Techno-literacy and learning in blended, multicultural course environments
Arenas, Edilson and Lynch, Julianne 2012, Techno-literacy and learning in blended, multicultural course environments, in E-Learn 2012 : Proceedings of the World Conference on E-Learning in Corporate, Government, Healthcare, and Higher Education, Association for the Advancement of Computing in Education, [Montréal, Québec], pp. 1-10.

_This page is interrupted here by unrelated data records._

Relaxed structures: Ibam SiS2(010) on Pnma Sb2Se3(100)

3 cells of SiS2(010) on 2 of Sb2Se3(100), with [101] along [010]; the film is strained by +1.8% and −1.3% in the plane and +0.1% along its normal. The learned potential PET-MAD placed the film on the substrate, for up to three pairs of terminations. DFT then relaxed up to 6 Å on each side of the interface, with the rest of the substrate held and the rest of the film rigid, and the same atoms of each slab alone.

The strained slab of Ibam SiS2(010) alone (48 S and 24 Si atoms), relaxed in r2SCAN+rVV10:
72
Lattice="-7.983 0 0 -3.9915 -11.6356 0 0 0 30.24" pbc="T T F"
S -10.846 -9.8 6.751
S -7.256 -9.5 6.752
S -6.854 -5.922 6.751
S -3.265 -5.621 6.751
S -2.862 -2.044 6.751
S -7.256 -1.742 6.752
Si -11.048 -11.589 7.9
Si -9.051 -9.651 7.9
Si -7.057 -7.71 7.9
Si -5.06 -5.772 7.899
Si -3.065 -3.832 7.901
Si -1.068 -1.894 7.9
S -9.245 -11.448 9.036
S -8.857 -7.854 9.039
S -5.254 -7.568 9.037
S -4.865 -3.977 9.039
S -9.245 -3.69 9.037
S -0.874 -0.098 9.038
S -6.871 -9.787 11.622
S -11.231 -9.513 11.622
S -2.88 -5.908 11.622
S -7.239 -5.634 11.622
S -6.871 -2.029 11.622
S -3.248 -1.756 11.622
Si -7.054 -11.59 12.748
Si -5.06 -9.648 12.743
Si -3.063 -7.711 12.748
Si -9.052 -5.769 12.743
Si -7.054 -3.833 12.748
Si -5.06 -1.891 12.743
S -5.241 -11.451 13.867
S -4.875 -7.845 13.869
S -9.232 -7.573 13.867
S -8.867 -3.966 13.869
S -5.241 -3.694 13.867
S -4.875 -0.088 13.869
S -10.863 -9.787 16.376
S -7.239 -9.513 16.376
S -6.871 -5.908 16.376
S -3.248 -5.634 16.376
S -2.88 -2.029 16.376
S -7.239 -1.756 16.376
Si -11.046 -11.59 17.502
Si -9.052 -9.648 17.497
Si -7.054 -7.711 17.502
Si -5.06 -5.769 17.497
Si -3.063 -3.833 17.502
Si -1.069 -1.891 17.497
S -9.232 -11.451 18.62
S -8.867 -7.845 18.622
S -5.241 -7.573 18.62
S -4.875 -3.966 18.622
S -9.232 -3.694 18.62
S -0.884 -0.088 18.622
S -6.861 -9.793 21.203
S -11.24 -9.508 21.203
S -2.869 -5.915 21.203
S -7.249 -5.63 21.203
S -6.861 -2.036 21.203
S -3.257 -1.751 21.203
Si -7.055 -11.591 22.341
Si -5.06 -9.65 22.34
Si -3.063 -7.712 22.341
Si -9.051 -5.771 22.34
Si -7.055 -3.834 22.341
Si -5.06 -1.893 22.34
S -5.259 -11.439 23.488
S -4.857 -7.862 23.489
S -9.25 -7.561 23.488
S -8.849 -3.983 23.489
S -5.259 -3.682 23.488
S -4.857 -0.105 23.489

For the last two decades, higher education institutions have been actively engaged in the use of online technology with the aim of transforming the way we teach and learn to improve students’ learning experiences and outcomes. However, despite significant investment in infrastructure and training and a wide-scale uptake of such technologies, the promised transformative effect on student learning is yet to be actualised outside of small pockets of innovation. In this paper, we argue that one of the factors contributing to lack of qualitative large-scale transformation is students’ lack of preparedness and experience in using online tools for learning purposes. Drawing on an ethnographic study of culturally diverse computing students and teachers within learning environments that blend online and face-to-face pedagogies, we argue that, although contemporary university students are largely operationally literate when using online learning tools, they often lack the cultural and critical skills required to use such technologies in a meaningful way to support powerful learning. We argue that, for online learning technologies to transform learning, students need to be supported to develop these higher order techno-literacy skills.